- [YOUR OBJECTIVE]
Using the text on the get_means function, answer these short questions.
(a) What must the argument x resolve to?
(b) Which column is added when n_weighted is TRUE, and what does it contain?
(c) With na.rm set to FALSE, where in the output does the group row for observations with a missing group variable appear?

- [TEXT]
■ ■ ■ ■ ■

Skip to contents

Compute the weighted mean of a single numeric variable in a survey design, with optional grouping, uncertainty quantification, and metadata-driven labelling.

Usage

get_means(
  design,
  x,
  group = NULL,
  variance = "ci",
  conf_level = 0.95,
  n_weighted = FALSE,
  decimals = NULL,
  min_cell_n = 30L,
  na.rm = TRUE,
  label_values = TRUE,
  label_vars = TRUE,
  name_style = "surveycore"
)

Arguments

design

A survey design object: survey_taylor, survey_replicate, survey_twophase, survey_srs, or survey_calibrated.

x

<tidy-select> A single unquoted numeric variable name. Must resolve to exactly one numeric column.

group

<tidy-select> Optional grouping variable(s). Combined with any grouping set by group_by(). Default NULL.

variance

NULL or a character vector of one or more of "se", "ci", "var", "cv", "moe", "deff". Controls which uncertainty columns appear in the output. Default "ci".

conf_level

Numeric scalar in (0, 1). Confidence level for intervals. Default 0.95.

n_weighted

Logical. If TRUE, add an n_weighted column with the sum of weights for non-NA observations in each group. Default FALSE.

decimals

Integer or NULL. If an integer, rounds all numeric output columns (e.g., mean, se, ci_low, ci_high) to this many decimal places. Default NULL (no rounding).

min_cell_n

Integer. Minimum unweighted cell count before surveycore_warning_small_cell fires. Default 30L (AAPOR guidance).

na.rm

Logical. If TRUE (default), NA values are excluded from analysis: observations where the analysis variable is NA are dropped from calculations, and observations where any group variable is NA are excluded from the output. If FALSE, NA observations in the analysis variable are included in calculations, and observations where a group variable is NA are collected into their own group row in the output (appearing after all non-NA group rows).

■ ■ ■ ■ ■

- [ENTRIES PROVIDED]

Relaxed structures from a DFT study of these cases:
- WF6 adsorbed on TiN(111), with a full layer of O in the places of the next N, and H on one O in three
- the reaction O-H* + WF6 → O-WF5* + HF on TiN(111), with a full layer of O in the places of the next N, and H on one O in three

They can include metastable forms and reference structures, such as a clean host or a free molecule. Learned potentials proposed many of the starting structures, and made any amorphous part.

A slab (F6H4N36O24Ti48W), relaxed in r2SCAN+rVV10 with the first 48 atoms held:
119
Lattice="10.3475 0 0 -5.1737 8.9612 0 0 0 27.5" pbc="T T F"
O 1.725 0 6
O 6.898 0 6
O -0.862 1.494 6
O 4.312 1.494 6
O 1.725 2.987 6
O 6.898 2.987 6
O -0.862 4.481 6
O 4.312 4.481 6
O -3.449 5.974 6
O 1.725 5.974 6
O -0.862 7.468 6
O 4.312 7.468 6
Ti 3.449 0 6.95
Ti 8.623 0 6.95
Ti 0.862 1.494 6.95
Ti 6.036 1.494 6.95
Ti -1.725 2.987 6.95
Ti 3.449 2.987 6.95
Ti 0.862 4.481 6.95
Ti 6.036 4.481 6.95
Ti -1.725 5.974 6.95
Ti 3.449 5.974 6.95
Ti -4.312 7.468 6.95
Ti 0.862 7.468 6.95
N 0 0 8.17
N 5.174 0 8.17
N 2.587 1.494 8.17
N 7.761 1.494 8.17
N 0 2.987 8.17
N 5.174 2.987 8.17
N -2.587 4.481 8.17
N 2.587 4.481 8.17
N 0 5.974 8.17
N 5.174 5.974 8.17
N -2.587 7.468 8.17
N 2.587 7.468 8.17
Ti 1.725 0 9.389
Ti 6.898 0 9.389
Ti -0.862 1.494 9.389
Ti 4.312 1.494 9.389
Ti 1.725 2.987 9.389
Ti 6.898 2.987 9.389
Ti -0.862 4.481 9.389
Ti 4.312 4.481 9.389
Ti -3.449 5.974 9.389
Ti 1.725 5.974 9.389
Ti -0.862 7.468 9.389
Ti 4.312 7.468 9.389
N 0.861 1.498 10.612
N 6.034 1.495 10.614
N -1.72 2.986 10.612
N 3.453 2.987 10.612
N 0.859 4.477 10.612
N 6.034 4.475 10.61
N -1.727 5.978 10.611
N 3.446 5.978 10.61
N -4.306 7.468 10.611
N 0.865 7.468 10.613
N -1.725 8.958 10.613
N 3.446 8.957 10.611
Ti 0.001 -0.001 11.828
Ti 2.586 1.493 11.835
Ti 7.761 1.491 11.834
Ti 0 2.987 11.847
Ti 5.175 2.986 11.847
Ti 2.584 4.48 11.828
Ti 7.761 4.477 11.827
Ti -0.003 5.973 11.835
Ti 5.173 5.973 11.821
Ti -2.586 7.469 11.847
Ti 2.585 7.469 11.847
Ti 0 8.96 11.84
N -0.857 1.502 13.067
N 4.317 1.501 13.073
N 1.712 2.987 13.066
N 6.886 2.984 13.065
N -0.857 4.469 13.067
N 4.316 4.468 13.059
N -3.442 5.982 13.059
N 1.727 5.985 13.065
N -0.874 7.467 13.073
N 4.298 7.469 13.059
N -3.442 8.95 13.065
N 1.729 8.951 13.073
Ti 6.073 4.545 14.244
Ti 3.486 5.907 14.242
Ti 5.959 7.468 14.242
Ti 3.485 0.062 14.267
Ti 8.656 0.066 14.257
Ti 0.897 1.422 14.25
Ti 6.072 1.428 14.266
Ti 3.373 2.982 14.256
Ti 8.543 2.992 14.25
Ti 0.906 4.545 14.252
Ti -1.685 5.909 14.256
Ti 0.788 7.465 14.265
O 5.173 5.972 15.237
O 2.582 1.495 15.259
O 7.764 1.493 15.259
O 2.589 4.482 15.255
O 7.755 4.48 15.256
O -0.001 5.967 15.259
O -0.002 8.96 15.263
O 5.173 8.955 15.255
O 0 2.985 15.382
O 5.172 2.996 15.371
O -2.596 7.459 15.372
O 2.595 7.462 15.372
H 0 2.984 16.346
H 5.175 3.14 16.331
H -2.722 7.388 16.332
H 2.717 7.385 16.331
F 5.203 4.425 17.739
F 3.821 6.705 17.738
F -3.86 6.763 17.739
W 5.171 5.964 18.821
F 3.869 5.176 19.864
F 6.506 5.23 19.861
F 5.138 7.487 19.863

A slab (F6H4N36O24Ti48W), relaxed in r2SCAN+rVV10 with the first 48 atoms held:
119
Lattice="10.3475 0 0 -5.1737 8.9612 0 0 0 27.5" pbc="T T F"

■ ■ ■ ■ ■

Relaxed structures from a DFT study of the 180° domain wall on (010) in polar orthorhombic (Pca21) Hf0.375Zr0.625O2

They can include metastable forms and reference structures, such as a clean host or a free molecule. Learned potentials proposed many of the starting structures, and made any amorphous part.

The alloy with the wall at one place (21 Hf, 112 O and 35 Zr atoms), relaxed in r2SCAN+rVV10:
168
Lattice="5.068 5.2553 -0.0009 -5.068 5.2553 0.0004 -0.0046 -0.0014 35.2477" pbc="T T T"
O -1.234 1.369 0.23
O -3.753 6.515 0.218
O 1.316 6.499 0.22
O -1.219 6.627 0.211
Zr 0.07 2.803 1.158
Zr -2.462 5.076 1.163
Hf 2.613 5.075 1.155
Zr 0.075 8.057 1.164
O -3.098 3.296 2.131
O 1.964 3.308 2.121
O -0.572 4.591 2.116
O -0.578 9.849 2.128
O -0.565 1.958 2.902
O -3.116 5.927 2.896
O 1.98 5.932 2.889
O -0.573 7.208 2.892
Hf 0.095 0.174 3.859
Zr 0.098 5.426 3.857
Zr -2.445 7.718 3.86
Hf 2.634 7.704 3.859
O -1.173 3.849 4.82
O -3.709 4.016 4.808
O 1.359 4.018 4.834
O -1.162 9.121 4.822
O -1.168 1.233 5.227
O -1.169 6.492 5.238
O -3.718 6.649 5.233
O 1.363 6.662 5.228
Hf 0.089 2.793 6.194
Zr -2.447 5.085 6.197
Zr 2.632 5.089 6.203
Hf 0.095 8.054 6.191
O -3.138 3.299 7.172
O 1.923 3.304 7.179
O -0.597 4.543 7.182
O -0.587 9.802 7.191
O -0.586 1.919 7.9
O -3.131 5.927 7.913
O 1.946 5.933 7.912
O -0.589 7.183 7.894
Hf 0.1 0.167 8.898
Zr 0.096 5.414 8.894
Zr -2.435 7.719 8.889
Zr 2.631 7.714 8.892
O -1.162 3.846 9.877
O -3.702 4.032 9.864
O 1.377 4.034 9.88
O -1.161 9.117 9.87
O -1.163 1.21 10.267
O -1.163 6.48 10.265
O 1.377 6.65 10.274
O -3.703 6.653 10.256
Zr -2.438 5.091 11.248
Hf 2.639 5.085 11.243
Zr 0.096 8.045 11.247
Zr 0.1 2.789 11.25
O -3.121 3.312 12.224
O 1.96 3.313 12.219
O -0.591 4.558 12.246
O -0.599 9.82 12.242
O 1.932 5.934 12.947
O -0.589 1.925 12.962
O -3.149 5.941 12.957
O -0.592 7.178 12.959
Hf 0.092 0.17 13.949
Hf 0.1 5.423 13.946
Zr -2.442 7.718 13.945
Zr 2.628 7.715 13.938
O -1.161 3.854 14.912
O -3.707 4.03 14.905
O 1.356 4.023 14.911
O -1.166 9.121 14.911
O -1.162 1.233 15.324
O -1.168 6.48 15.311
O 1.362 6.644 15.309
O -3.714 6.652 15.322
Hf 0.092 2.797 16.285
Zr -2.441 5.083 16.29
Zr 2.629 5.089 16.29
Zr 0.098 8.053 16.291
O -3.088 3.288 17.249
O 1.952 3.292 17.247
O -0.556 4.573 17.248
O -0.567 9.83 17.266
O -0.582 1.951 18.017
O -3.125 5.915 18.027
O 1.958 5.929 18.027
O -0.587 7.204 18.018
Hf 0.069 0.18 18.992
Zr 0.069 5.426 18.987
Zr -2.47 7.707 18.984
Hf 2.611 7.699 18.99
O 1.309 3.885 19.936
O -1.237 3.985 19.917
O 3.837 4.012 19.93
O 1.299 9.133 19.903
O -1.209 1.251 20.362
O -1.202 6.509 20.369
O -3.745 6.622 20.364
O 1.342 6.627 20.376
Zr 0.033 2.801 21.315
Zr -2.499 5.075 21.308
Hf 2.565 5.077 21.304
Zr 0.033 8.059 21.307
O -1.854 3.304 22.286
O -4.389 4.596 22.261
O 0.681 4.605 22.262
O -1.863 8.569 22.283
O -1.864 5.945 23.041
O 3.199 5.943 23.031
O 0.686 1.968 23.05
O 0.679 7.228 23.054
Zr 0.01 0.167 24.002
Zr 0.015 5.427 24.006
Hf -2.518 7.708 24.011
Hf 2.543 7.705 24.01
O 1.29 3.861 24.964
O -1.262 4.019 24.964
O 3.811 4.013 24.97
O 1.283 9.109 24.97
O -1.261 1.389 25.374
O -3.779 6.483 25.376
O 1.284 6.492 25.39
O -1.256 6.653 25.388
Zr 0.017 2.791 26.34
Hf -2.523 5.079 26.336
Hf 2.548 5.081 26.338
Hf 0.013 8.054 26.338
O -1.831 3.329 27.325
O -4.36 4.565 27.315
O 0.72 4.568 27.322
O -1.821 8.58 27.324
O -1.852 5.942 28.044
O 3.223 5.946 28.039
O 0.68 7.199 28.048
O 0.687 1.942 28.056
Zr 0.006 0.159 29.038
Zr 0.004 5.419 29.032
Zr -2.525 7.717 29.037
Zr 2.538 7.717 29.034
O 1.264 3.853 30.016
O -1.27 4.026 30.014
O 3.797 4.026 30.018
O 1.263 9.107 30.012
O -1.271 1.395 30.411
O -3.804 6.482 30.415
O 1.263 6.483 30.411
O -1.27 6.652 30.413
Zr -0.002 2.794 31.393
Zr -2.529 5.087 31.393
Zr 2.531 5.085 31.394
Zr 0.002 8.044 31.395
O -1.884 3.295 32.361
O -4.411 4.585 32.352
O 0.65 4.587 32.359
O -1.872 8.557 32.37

■ ■ ■ ■ ■

- [SOLUTION FOR THIS PROBLEM]
(a) Exactly one numeric column.
(b) An n_weighted column, containing the sum of weights for non-NA observations in each group.
(c) After all non-NA group rows.